FHFA did not, however, indicate that it had requested these files from the bankruptcy court or from ResCap, and in an Order of February 19, FHFA was directed to appear at a conference on February 21 and explain this omission. At the conference, FHFA indicated that the number of outstanding loan files it sought from ResCap had increased to 460. The Court ordered FHFA to request the loan files from the bankruptcy court, and on March 11, the Court ordered FHFA to provide an update on the status of its efforts. On March 13, FHFA submitted a letter in response, indicating that 241 of the 460 loan files had been produced and that the parties were working together to ensure that the remainder were produced in a timely fashion; ResCap had agreed to produce the loan files to FHFA without a formal application to the bankruptcy court.
"The mootness doctrine provides that an actual controversy must be extant at all stages of review, not merely at the time the complaint is filed."
The "voluntary cessation" exception to the mootness doctrine recognizes, however, that "voluntary cessation of challenged conduct does not ordinarily render a case moot because a dismissal for mootness would permit a resumption of the challenged conduct as soon as the case is dismissed."
This appeal is clearly moot.

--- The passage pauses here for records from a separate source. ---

First-principles data

ordered Mg<sub>0.5</sub>Hg<sub>0.5</sub>Se (space group P-4m2) / r2SCAN meta-GGA / energy of formation -0.85 eV/atom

C₁₄H₂₀N₂O₂ (No. 14) / r2SCAN+rVV10 / electron effective mass m* parallel to the reciprocal axis a* 3.2 m_e / effective mass of electrons along the crystallographic c axis 21 m_e / electron mass parallel to the b-axis 29 m_e
TlBaUBr6 (P-31c) / r2SCAN+U / electron effective mass in the ab plane 2.8 m_e / effective mass of electrons along the crystallographic c axis 2.7 m_e
Rb₃CeSc₂S₆ (No. 12) / r2SCAN+rVV10 / electron mass parallel to the b-axis 0.74 m_e / CB effective mass me* at 12° from the a* direction 0.78 m_e / me* at 12° from c 0.96 m_e
BaNi(SeO₃)₂ (No. 15) / r2SCAN+U / electron effective mass at 3° from the a axis 2.8 m_e / electron mass parallel to the b-axis 5.6 m_e
Pr₂CoTiO₆ (No. 14) / r2SCAN+U / electron mass parallel to the b-axis 2.1 m_e / electron effective mass along a direction 3° from the reciprocal axis c* 7.4 m_e / electron effective mass at 3° from the a axis 19 m_e
NaSbSe₂ (No. 15) / r2SCAN+rVV10 / electron effective mass at 4° from the a axis 0.17 m_e / electron mass parallel to the b-axis 0.20 m_e / electron effective mass along a direction 4° from the reciprocal axis c* 4.4 m_e
YN (No. 194) / r2SCAN meta-GGA / electron effective mass in the ab plane 0.59 m_e / effective mass of electrons along the crystallographic c axis 0.22 m_e
C₇H₇BrSe (No. 33) / r2SCAN+rVV10 / electron effective mass along the a axis 2.3 m_e / electron mass parallel to the b-axis 3.1 m_e / effective mass of electrons along the crystallographic c axis 14 m_e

First-principles data

At the r²SCAN+rVV10 shifted to the HSE06 gap level, SnON (C2/m) shows a direct absorption edge (α = 1 μm⁻¹) of 3.37 eV, a calculated E_onset − Eg of 0.39 eV, a direct absorption edge (α = 10 μm⁻¹) of 3.40 eV, an optical absorption coefficient for vertical transitions at a wavelength of 589 nm of 0.00 per μm and a η_max of an ideal 0.5 μm thick solar cell (direct transitions only) of 1.6 %.
According to r²SCAN+rVV10 shifted to the HSE06 gap, MgBeTe2 (I-42d) has a direct absorption edge (α = 1 μm⁻¹) of 3.89 eV, a calculated E_onset − Eg of 1.04 eV, a direct absorption edge (α = 10 μm⁻¹) of 4.24 eV, an optical absorption coefficient for vertical transitions at a wavelength of 589 nm of 0.00 per μm and a η_max of an ideal 0.5 μm thick solar cell (direct transitions only) of 0.1 %.
At the r²SCAN shifted to the HSE06 gap level, lead gallium fluoride (Pb5Ga3F19) (I4cm) shows a direct absorption edge (α = 1 μm⁻¹) of 6.47 eV, a calculated E_onset − Eg of 0.24 eV, a direct absorption edge (α = 10 μm⁻¹) of 7.02 eV, an optical absorption coefficient for vertical transitions at a wavelength of 589 nm of 0.00 per μm and a η_max of an ideal 0.5 μm thick solar cell (direct transitions only) of 0.0 %.
At the r²SCAN shifted to the HSE06 gap level, CdTh(AsO4)2 (I-4m2) shows a direct absorption edge (α = 1 μm⁻¹) of 5.56 eV, a calculated E_onset − Eg of 0.47 eV, a direct absorption edge (α = 10 μm⁻¹) of 6.17 eV, an optical absorption coefficient for vertical transitions at a wavelength of 589 nm of 0.00 per μm and a η_max of an ideal 0.5 μm thick solar cell (direct transitions only) of 0.0 %.
According to r²SCAN shifted to the HSE06 gap, Ca3Al3SbSi2O14 (P321) has a direct absorption edge (α = 1 μm⁻¹) of 6.22 eV, a calculated E_onset − Eg of 0.23 eV, a direct absorption edge (α = 10 μm⁻¹) of 6.80 eV, an optical absorption coefficient for vertical transitions at a wavelength of 589 nm of 0.00 per μm and a η_max of an ideal 0.5 μm thick solar cell (direct transitions only) of 0.0 %.
According to r²SCAN+rVV10 shifted to the HSE06 gap, rubidium strontium calcium chloride (Rb3SrCa2Cl9) (P-3m1) has a direct absorption edge (α = 1 μm⁻¹) of 6.52 eV, a calculated E_onset − Eg of 0.28 eV, a direct absorption edge (α = 10 μm⁻¹) of 7.32 eV, an optical absorption coefficient for vertical transitions at a wavelength of 589 nm of 0.00 per μm and a η_max of an ideal 0.5 μm thick solar cell (direct transitions only) of 0.0 %.
At the r²SCAN+U+rVV10 shifted to the HSE06 gap level, magnesium nickel chloride (MgNi2Cl6) (C2/m) shows a direct absorption edge (α = 1 μm⁻¹) of 4.53 eV, a calculated E_onset − Eg of 0.12 eV, a direct absorption edge (α = 10 μm⁻¹) of 4.87 eV, an optical absorption coefficient for vertical transitions at a wavelength of 589 nm of 0.00 per μm and a η_max of an ideal 0.5 μm thick solar cell (direct transitions only) of 0.0 %.
According to r²SCAN shifted to the HSE06 gap, K9Y3Si12O32F2 (P-1) has a direct absorption edge (α = 1 μm⁻¹) of 7.03 eV, a calculated E_onset − Eg of 0.55 eV, a direct absorption edge (α = 10 μm⁻¹) of 8.37 eV, an optical absorption coefficient for vertical transitions at a wavelength of 589 nm of 0.00 per μm and a η_max of an ideal 0.5 μm thick solar cell (direct transitions only) of 0.0 %.
At the r²SCAN+rVV10 shifted to the HSE06 gap level, Na3AlTe3 (P21/c) shows a direct absorption edge (α = 1 μm⁻¹) of 3.14 eV, a calculated E_onset − Eg of 0.27 eV, a direct absorption edge (α = 10 μm⁻¹) of 3.62 eV, an optical absorption coefficient for vertical transitions at a wavelength of 589 nm of 0.00 per μm and a η_max of an ideal 0.5 μm thick solar cell (direct transitions only) of 3.1 %.
According to r²SCAN+U shifted to the HSE06 gap, RaCo3V2O8(OH)2 (R-3m) has a direct absorption edge (α = 1 μm⁻¹) of 3.92 eV, a calculated E_onset − Eg of 0.23 eV, a direct absorption edge (α = 10 μm⁻¹) of 4.19 eV, an optical absorption coefficient for vertical transitions at a wavelength of 589 nm of 0.00 per μm and a η_max of an ideal 0.5 μm thick solar cell (direct transitions only) of 0.1 %.
At the r²SCAN shifted to the HSE06 gap level, ilmenite-type calcium metastannate shows a direct absorption edge (α = 1 μm⁻¹) of 5.07 eV, a calculated E_onset − Eg of 0.27 eV, a direct absorption edge (α = 10 μm⁻¹) of 5.53 eV, an optical absorption coefficient for vertical transitions at a wavelength of 589 nm of 0.00 per μm and a η_max of an ideal 0.5 μm thick solar cell (direct transitions only) of 0.0 %.
At the r²SCAN shifted to the HSE06 gap level, strontium gallate (I-42d) shows a direct absorption edge (α = 1 μm⁻¹) of 4.66 eV, a calculated E_onset − Eg of 0.03 eV, a direct absorption edge (α = 10 μm⁻¹) of 5.35 eV, an optical absorption coefficient for vertical transitions at a wavelength of 589 nm of 0.00 per μm and a η_max of an ideal 0.5 μm thick solar cell (direct transitions only) of 0.0 %.
According to r²SCAN+rVV10 shifted to the HSE06 gap, NaBrO2·3H2O (P-1) has a direct absorption edge (α = 1 μm⁻¹) of 4.56 eV, a calculated E_onset − Eg of 0.70 eV, a direct absorption edge (α = 10 μm⁻¹) of 5.99 eV, an optical absorption coefficient for vertical transitions at a wavelength of 589 nm of 0.00 per μm and a η_max of an ideal 0.5 μm thick solar cell (direct transitions only) of 0.0 %.
At the r²SCAN shifted to the HSE06 gap level, Na3NpO4(OH)2·2H2O (P21/c) shows a direct absorption edge (α = 1 μm⁻¹) of 3.74 eV, a calculated E_onset − Eg of 0.14 eV, a direct absorption edge (α = 10 μm⁻¹) of 4.84 eV, an optical absorption coefficient for vertical transitions at a wavelength of 589 nm of 0.00 per μm and a η_max of an ideal 0.5 μm thick solar cell (direct transitions only) of 0.4 %.
At the r²SCAN+U shifted to the HSE06 gap level, lithium lead nickel oxide (Li4PbNiO6) (C2) shows a direct absorption edge (α = 1 μm⁻¹) of 3.31 eV, a calculated E_onset − Eg of 0.39 eV, a direct absorption edge (α = 10 μm⁻¹) of 3.49 eV, an optical absorption coefficient for vertical transitions at a wavelength of 589 nm of 0.00 per μm and a η_max of an ideal 0.5 μm thick solar cell (direct transitions only) of 2.0 %.
According to r²SCAN+rVV10 shifted to the HSE06 gap, C12H15F3N4O2Sn (P-1) has a direct absorption edge (α = 1 μm⁻¹) of 5.35 eV, a calculated E_onset − Eg of 0.06 eV, a direct absorption edge (α = 10 μm⁻¹) of 5.67 eV, an optical absorption coefficient for vertical transitions at a wavelength of 589 nm of 0.00 per μm and a η_max of an ideal 0.5 μm thick solar cell (direct transitions only) of 0.0 %.
According to r²SCAN shifted to the HSE06 gap, barium samarium scandium oxide (BaSm2Sc2O7) (P42/mnm) (remark: 4f levels left out) has a direct absorption edge (α = 1 μm⁻¹) of 5.86 eV, a calculated E_onset − Eg of 0.69 eV, a direct absorption edge (α = 10 μm⁻¹) of 6.25 eV, an optical absorption coefficient for vertical transitions at a wavelength of 589 nm of 0.00 per μm and a η_max of an ideal 0.5 μm thick solar cell (direct transitions only) of 0.0 %.
At the r²SCAN shifted to the HSE06 gap level, Li6Si2O7 (P-421m) shows a direct absorption edge (α = 1 μm⁻¹) of 7.24 eV, a calculated E_onset − Eg of 0.52 eV, a direct absorption edge (α = 10 μm⁻¹) of 7.95 eV, an optical absorption coefficient for vertical transitions at a wavelength of 589 nm of 0.00 per μm and a η_max of an ideal 0.5 μm thick solar cell (direct transitions only) of 0.0 %.
At the r²SCAN shifted to the HSE06 gap level, strontium cerium fluoride (Sr2CeF8) (I-42m) shows a direct absorption edge (α = 1 μm⁻¹) of 4.98 eV, a calculated E_onset − Eg of 0.01 eV, a direct absorption edge (α = 10 μm⁻¹) of 5.08 eV, an optical absorption coefficient for vertical transitions at a wavelength of 589 nm of 0.00 per μm and a η_max of an ideal 0.5 μm thick solar cell (direct transitions only) of 0.0 %.
According to r²SCAN shifted to the HSE06 gap, PbGaO(BO3) (Pnma) has a direct absorption edge (α = 1 μm⁻¹) of 4.82 eV, a calculated E_onset − Eg of 0.46 eV, a direct absorption edge (α = 10 μm⁻¹) of 4.95 eV, an optical absorption coefficient for vertical transitions at a wavelength of 589 nm of 0.00 per μm and a η_max of an ideal 0.5 μm thick solar cell (direct transitions only) of 0.0 %.
According to r²SCAN+rVV10 shifted to the HSE06 gap, Y(NH3)5(BH4)3 (P63) has a direct absorption edge (α = 1 μm⁻¹) of 6.62 eV, a calculated E_onset − Eg of 0.18 eV, a direct absorption edge (α = 10 μm⁻¹) of 6.89 eV, an optical absorption coefficient for vertical transitions at a wavelength of 589 nm of 0.00 per μm and a η_max of an ideal 0.5 μm thick solar cell (direct transitions only) of 0.0 %.
At the r²SCAN shifted to the HSE06 gap level, NaNiIO6 (P312) shows a direct absorption edge (α = 1 μm⁻¹) of 3.38 eV, a calculated E_onset − Eg of 0.18 eV, a direct absorption edge (α = 10 μm⁻¹) of 3.46 eV, an optical absorption coefficient for vertical transitions at a wavelength of 589 nm of 0.00 per μm and a η_max of an ideal 0.5 μm thick solar cell (direct transitions only) of 1.7 %.
According to r²SCAN+U shifted to the HSE06 gap, Fe2Al4Si5O18 (Cccm) has a direct absorption edge (α = 1 μm⁻¹) of 5.68 eV, a calculated E_onset − Eg of 1.52 eV, a direct absorption edge (α = 10 μm⁻¹) of 7.51 eV, an optical absorption coefficient for vertical transitions at a wavelength of 589 nm of 0.00 per μm and a η_max of an ideal 0.5 μm thick solar cell (direct transitions only) of 0.0 %.
At the r²SCAN+rVV10 shifted to the HSE06 gap level, strontium calcium bromide (Sr2CaBr6) (P42/mnm) shows a direct absorption edge (α = 1 μm⁻¹) of 5.99 eV, a calculated E_onset − Eg of 0.30 eV, a direct absorption edge (α = 10 μm⁻¹) of 6.64 eV, an optical absorption coefficient for vertical transitions at a wavelength of 589 nm of 0.00 per μm and a η_max of an ideal 0.5 μm thick solar cell (direct transitions only) of 0.0 %.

The original dispute presented to the bankruptcy court was over two sets of documents: loan tapes and loan files relating to FHFA's sample in the Ally action. The loan tapes were produced pursuant to a joint stipulation between the parties even before the bankruptcy court's discovery order. Discovery Order at 4 n.2. The loan files have also already been produced, pursuant to a "binding, judicially enforceable agreement" entered into by both parties and signed by both this Court and the bankruptcy court before FHFA filed its opening brief.
FHFA argues in its reply brief that this appeal is not moot because ResCap is still in possession of loan files relating to other FHFA actions. Those too are being produced. The only reason no court has ordered their production thus far has been ResCap's total willingness to produce them without waiting for an order from either this Court or the bankruptcy court, as FHFA admits in its March 13 letter.
Indeed, while the bankruptcy court's protective order remains in place, both the bankruptcy court and this Court have made it clear that ResCap will be required to produce any documents necessary for the prosecution of the FHFA actions. Nor can there be any apprehension that ResCap is engaged in one of those "maneuvers designed to insulate a decision from review" that should "be viewed with a critical eye."
FHFA's October 15, 2012, appeal is dismissed as moot.